By
Obododimma Oha
One kinsman
who loved his drinking horn was one day returning from a burial ceremony. He
saw a palm-tree that was well pruned and ready to bear fruits or give wine to a
tapper. Something came over him and he became downcast. He went to the foot of
the tree and started weeping.
Those who
saw him thought that he was weeping for the dead person. So, they consoled him,
asking him to bear it like a man, and went their way.
But he continued
weeping! So, somebody stopped and said to him: "Stop weeping! You are not
a woman or a baby. Or were you the one that killed him?" But he answered:
"No! I did not kill him! I am crying because of this young palm-tree. Will
I be alive when the tapper will come down with its wine? Do I know the lucky
fellow who will be there to taste the wine? I may not be lucky and be alive to
be there the! That was why I was weeping. I was weeping for my future absent
self."
My kinsman
said that he was weeping for himself, not that he would be dead, but that he
would be deprived of the pleasure and honour of tasting the palm-wine by death.
Chei! Onwụ emee arụ! Death must be heartless; in fact, a terrorist. Imagine
preventing a man from tasting the frothing palm-wine.
What my
weeping kinsman did might look foolish to some and represent the shameful life
drunkenness imposes upon us. But at least, he was able to show that, once we
are dead, we are dead! We can’t even as dead people remember that we visited
this planet, what more a particular country. At death we get reformatted and we lose all
our files, it seems. We lose our palm-wine files. We lose our presidency files.
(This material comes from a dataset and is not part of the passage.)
Crystal & System & Functional & Remark & NQCC C_Q for ¹⁷O [MHz] \\
\hline
amorphous InGaZnO4 of low density (5.24 g/cm³) & O atom (bonded to 1 In, 1 Ga and 1 Zn at 1.83 to 2.10 Å), defect-free, quenched sample 1 & HSE06 on r2SCAN geometries & such values missed their lab check; a learned potential made the glass & 5.68 \\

We lose our “selves.” No wonder in the Qoheleth’s Rhythm (Ecclesiastes) , it is said the “vanity
upon vanity, all is vanity.”
Death is
also a leveler: it reduces something to nothing. Every nothing remains
nothing. The water in a decaying body flows and joins the water coming from a
decaying body of an arch-enemy! Even if we had branded the owner of that other
body a terrorist, fluid is fluid and, worse still, we have no power to stop it
from fluid from joining fluid. So, you see: we need to sit under the palm-tree
and weep for ourselves!
You may say:
the weeping was a sign of his foolishness, the foolishness of a drunkard. But does
a drunkard not teach us lessons sometimes? Does a drunkard not philosophize? At
least, his drinking horn tells a good story that he had lived to see many
palm-trees before becoming nothing. Actually, the weeping is for a forthcoming
nothingness. When something suddenly becomes nothing, we need to sit down at
the foot of a palm-tree and weep.
But does
something that would become nothing ever think of it? Does something-nothing
ever pause in its arrogance and drunkenness with power? I think that that it is
that power-drunkenness that makes it forget
to sit at the foot of the palm-tree to weep for itself.
So, kinsman,
you were not tipsy, though you were returning from a burial ceremony where you
took a horn of wine or two. You were at the base of the palm-tree
philosophizing, philosophizing in tears. Only philosophers understand philosophers.